* What you need to do *
[a] According to the text on Oracle initialization parameters, what is the default value of optimizer_mode?
[b] From the text on Oracle initialization parameters, list every parameter that is mentioned by name in the bulleted points.
Page extract: Begin
Oracle Initialization Parameters for Data Warehouses

The configuration of a DWH database is different than the setting for an OLTP database. This has an impact on several initialization parameters of the Oracle database. The following list gives an overview of some important parameters that should be set correctly in a data warehouse environment.

Oracle 11g contains more than 340 initialization parameters to configure the database. In Oracle 12c, about 40 new parameters were added. Additionally, there are more than 3000 undocumented parameters available to influence internal functionalities and to enable or disable individual database features. A complete list of recommendations of a “typical” DWH database is almost impossible, but there are a couple of parameters that are important to be set properly. Some of the most important parameters are described in this blog post.

Optimization for Non-selective Queries

Most queries in a data warehouse are less selective than in an OLTP system. They read and aggregate many rows instead of reading a small subset of the data. Therefore, full table scans are much more important in a DWH environment than in an operational system. This is especially the case for all ETL jobs that load the data into the data warehouse. To increase the performance of full table scans, the following parameters should be set correctly.

  • The parameter db_file_multiblock_read_count should be increased to read more blocks during a multi-block read. The recommended number depends on the block size and should be set to a value that allows to read 1MB with one multi-block read. For example, if db_block_size is 8K, the value of db_file_multiblock_read_count can be set to 128. If db_block_size is 16K, a value of 64 is recommended.
  • For the parameter db_block_size, a typical recommendation is to use a block size of 16K or 32K in data warehouses. Actually, the impact on the performance of full table scans is not very high. In most cases, the default value of 8K is enough, but for large databases is can be helpful to increase the block size.
  • The default value for the parameter optimizer_mode is ALL_ROWS, and it must not be changed in a DWH environment. For the ETL processes and for most of the queries on a data mart, the throughput of the rows is more important than the response time for the first rows. The values FIRST_ROWS_n is adequate for OLTP systems, but not for data warehouses.
  • The parameters optimizer_index_cost_adj and optimizer_index_caching are obsolete if you gather system statistics. Although the default values are not perfect in all situations, they are good for typical DWH queries and should not be changed.
Page extract: End
Stored data: Begin
Relaxed structures: Li2TiF6

The amount of O in Li2TiF6 was varied, by putting it in place of one F atom (site 1 of 2) in cells of 36 and 18 atoms. In each cell the atoms and the lattice relaxed.

Li2TiF6 (P42/mnm), relaxed in HSE06 (VASP):
{"group": "P4_2/mnm", "cell": {"a": 4.652, "c": 8.946}, "sites": [["F", "4f", 0.2144, 0.7856, 0.5], ["F", "8j", 0.193, 0.807, 0.1533], ["Li", "4e", 0, 0, 0.3389], ["Ti", "2a", 0, 0, 0]]}

O substituting for F (site 1 of 2) in Li2TiF6 (P42/mnm), 4.17% O, spin-polarized, relaxed in HSE06 (VASP):
{"group": "Imm2", "cell": {"a": 6.58, "b": 17.889, "c": 6.614}, "sites": [["F", "2a", 0, 0, 0.2101], ["F", "2b", 0, 0.5, 0.2159], ["F", "2b", 0, 0.5, 0.7844], ["F", "4d", 0, 0.1737, 0.1925], ["F", "4d", 0, 0.1742, 0.8075], ["F", "4d", 0, 0.3269, 0.8078], ["F", "4d", 0, 0.3269, 0.1926], ["F", "8e", 0.1929, 0.4234, 0.4991], ["F", "8e", 0.1945, 0.0764, 0.4988], ["F", "8e", 0.2142, 0.2498, 0.5003], ["Li", "4d", 0, 0.0811, 0.0039], ["Li", "4d", 0, 0.1695, 0.5019], ["Li", "4d", 0, 0.3299, 0.4994], ["Li", "4d", 0, 0.4196, 0.001], ["O", "2a", 0, 0, 0.7874], ["Ti", "2a", 0, 0, 0.4951], ["Ti", "2b", 0, 0.5, 0.5009], ["Ti", "4d", 0, 0.2503, 0.0001]]}

O substituting for F (site 1 of 2) in Li2TiF6 (P42/mnm), 4.17% O, spin-polarized, relaxed in PBEsol (VASP):
{"group": "Imm2", "cell": {"a": 6.561, "b": 17.83, "c": 6.584}, "sites": [["F", "2a", 0, 0, 0.7906], ["F", "2b", 0, 0.5, 0.2154], ["F", "2b", 0, 0.5, 0.7871], ["F", "4d", 0, 0.1731, 0.8056], ["F", "4d", 0, 0.1737, 0.1935], ["F", "4d", 0, 0.3273, 0.8057], ["F", "4d", 0, 0.3274, 0.1934], ["F", "8e", 0.1944, 0.423, 0.5024], ["F", "8e", 0.196, 0.077, 0.5], ["F", "8e", 0.2129, 0.2498, 0.4994], ["Li", "4d", 0, 0.0812, 0.9956], ["Li", "4d", 0, 0.169, 0.4979], ["Li", "4d", 0, 0.3303, 0.5004], ["Li", "4d", 0, 0.4191, 0.0004], ["O", "2a", 0, 0, 0.2122], ["Ti", "2a", 0, 0, 0.5025], ["Ti", "2b", 0, 0.5, 0.5008], ["Ti", "4d", 0, 0.2503, 0.9996]]}

O substituting for F (site 1 of 2) in Li2TiF6 (P42/mnm), 4.17% O, spin-polarized, relaxed in r2SCAN (VASP):
{"group": "Imm2", "cell": {"a": 6.52, "b": 17.706, "c": 6.553}, "sites": [["F", "2a", 0, 0, 0.7914], ["F", "2b", 0, 0.5, 0.2132], ["F", "2b", 0, 0.5, 0.7884], ["F", "4d", 0, 0.1725, 0.8052], ["F", "4d", 0, 0.173, 0.195], ["F", "4d", 0, 0.3281, 0.8055], ["F", "4d", 0, 0.3282, 0.1953], ["F", "8e", 0.1954, 0.4221, 0.5017], ["F", "8e", 0.1968, 0.0778, 0.5006], ["F", "8e", 0.2109, 0.2497, 0.5002], ["Li", "4d", 0, 0.0817, 0.991], ["Li", "4d", 0, 0.1687, 0.4985], ["Li", "4d", 0, 0.3304, 0.5015], ["Li", "4d", 0, 0.4189, 0.0006], ["O", "2a", 0, 0, 0.2082], ["Ti", "2a", 0, 0, 0.5023], ["Ti", "2b", 0, 0.5, 0.5002], ["Ti", "4d", 0, 0.2504, 0.0006]]}

O substituting for F (site 1 of 2) in Li2TiF6 (P42/mnm), 8.33% O, spin-polarized, relaxed in HSE06 (VASP):
18
Lattice="4.6813 -0.0235 0 -0.0235 4.6813 0 0 0 8.9482" pbc="T T T"
Ti 4.673 -0.015 0
F 1.322 1.34 0
F 3.318 3.336 0
F 3.773 0.885 1.37
Li 2.314 2.344 1.434
F 0.873 3.785 1.36
Li 4.673 -0.016 3.022
F 1.437 1.412 3.108
F 3.246 3.221 3.108
F 3.691 0.967 4.474
Ti 2.355 2.303 4.474
O 0.987 3.671 4.474
F 1.437 1.412 5.84
F 3.246 3.221 5.84
Li 4.673 -0.016 5.926
Li 2.314 2.344 7.514
F 3.773 0.885 7.579
F 0.873 3.785 7.588

O substituting for F (site 1 of 2) in Li2TiF6 (P42/mnm), 8.33% O, spin-polarized, relaxed in PBEsol (VASP):
18
Lattice="4.6581 -0.0147 0 -0.0147 4.6581 0 0 0 8.921" pbc="T T T"
Ti 4.654 -0.01 0
F 1.327 1.339 0
F 3.304 3.317 0
F 3.749 0.894 1.373
Li 2.314 2.329 1.436
F 0.886 3.757 1.366
Li 4.641 0.003 3.013
F 1.422 1.401 3.089
F 3.243 3.221 3.089
F 3.681 0.962 4.461
Ti 2.338 2.306 4.461
O 0.986 3.657 4.461
F 1.422 1.401 5.832
F 3.243 3.221 5.832
Li 4.641 0.003 5.908
F 3.749 0.894 7.548
Li 2.314 2.329 7.485
F 0.886 3.757 7.555

O substituting for F (site 1 of 2) in Li2TiF6 (P42/mnm), 8.33% O, spin-polarized, relaxed in r2SCAN (VASP):
18
Lattice="4.6373 -0.0212 0 -0.0212 4.6373 0 0 0 8.8641" pbc="T T T"
Ti 4.625 -0.009 0
F 1.323 1.345 0
F 3.271 3.293 0
F 3.724 0.892 1.378
Li 2.286 2.33 1.428
F 0.876 3.74 1.367
Li 4.63 -0.014 2.981
F 1.416 1.384 3.056
F 3.232 3.2 3.056
F 3.676 0.94 4.432
Ti 2.336 2.28 4.432
O 0.972 3.644 4.432
F 1.416 1.384 5.808
F 3.232 3.2 5.808
Li 4.63 -0.014 5.883
Li 2.286 2.33 7.436
F 3.724 0.892 7.486
F 0.876 3.74 7.497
Stored data: End
* Answers for each item *
[a] ALL_ROWS

[b]
- db_file_multiblock_read_count
- db_block_size
- optimizer_mode
- optimizer_index_cost_adj
- optimizer_index_caching